Document Type : Scientific-research
Author
Assistant professor in Islamic philosophy, Iranian Institute of Philosophy
Abstract
Between two conflicting views about the origin of language, i.e., Platonic naturalism and Aristotelian conventionalism, Farabi has his own independent original standpoint. Plato understood the utterance’s imitation of the meanings to be dependent on the similarity of the Utterance’s constituent letters and sounds with the meaning, and Aristotle believed in nothing but the convention and contract in this regard between the speakers. In Farabi’s view, “the similarity between the structure of the Utterances and their meanings” is the necessary condition for the accuracy and strength of a language and guarantees the imitation of the meanings.

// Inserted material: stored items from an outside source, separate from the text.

Estimates, from a fitted model

# ML-estimated average atomic volume [Å³]; ML-estimated heat of formation [eV/atom]
KY₁₀Pb₉, 29.4 -0.65
Ga3Bi4H3S3O21, 11.83 -1.55
Ni₂SO₄, 11.13 -1.33
Ru6FeSb2, 14.89 -0.03
K₄SrV₂S₈ (Ibam, orthorhombic), 26.9 -1.38
Sr₆Nd₂Zn₃Br₆O₉, 19.74 -2.77
H₄RhC₅TaN₂O₂, 13.16 -0.50
MgTa, 19.41 0.10
Al6HgH8Br2N2 (P-1), 15.32 -0.58
CsBa(NO3)Cl2, 22.6 -1.72
Ca₂N₂O₇F₂, 12.74 -1.66
TiCo₂.₉₄Ni₀.₀₆, 11.78 -0.27
Tb₁.₉₇Y₀.₀₃Ge₂O₇, 13.22 -2.93
Rb₂ZnOs(CN)₆ (Fm-3m, cubic), 17.91 -0.17
LiInGe, 20.7 -0.28
PrZnMo₂O₈, 14.51 -2.42
RbSb₄Cl₁₃, 29.5 -1.13
NdMgGe, 23.7 -0.73
Ga₂Pr₄Se₉, 25.7 -1.70
Cs₃Al₂Cl₉, 32.0 -2.16
C₆H₁₁BCl₃F₂As, 12.44 -0.44
Ag₅ReO₆, 14.20 -0.73
Au₂CdSe₄, 23.9 -0.21
W₄O₁₁, 13.44 -2.15
AgH₁₀C₅IN₂O, 11.45 -0.14
Rb₂Nb₂P₂Se₁₁, 28.5 -0.70
LiFeF₄ (Pbcm, orthorhombic), 11.09 -2.76
TlRhO2, 14.04 -0.87
lutetium monogermanide (LuGe) (Cmcm, orthorhombic), 21.1 -0.89
Na₃AlP₃NS₉, 22.5 -0.86
Sm₃Ge₄Cu₄, 18.05 -0.64
Dy₂InO₂ (I4/mmm, tetragonal), 19.07 -2.66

Among the linguistic rules, he thinks, the derivation rule has the most capacity to show the similarity between the utterances and meanings and shows it in different circumstances. Some cases of it are the application of the “derivative” or “primitive” names to different levels of knowledge and genus and species of substance and attribute categories in different situations and the justification of their philosophical aspect. He explains that how the similarity between the structures of each kind of these utterances on the one hand and the characteristics and essential relationships of the philosophical concepts they refer to on the other hand, makes them qualified for this denotation. In another place, he notes that the primitive names for “being” in other languages show the characteristics and place of its signified meaning in philosophy and make the Arabic speakers aware of the possible errors they might commit due to the derivative-like appearance of this utterance.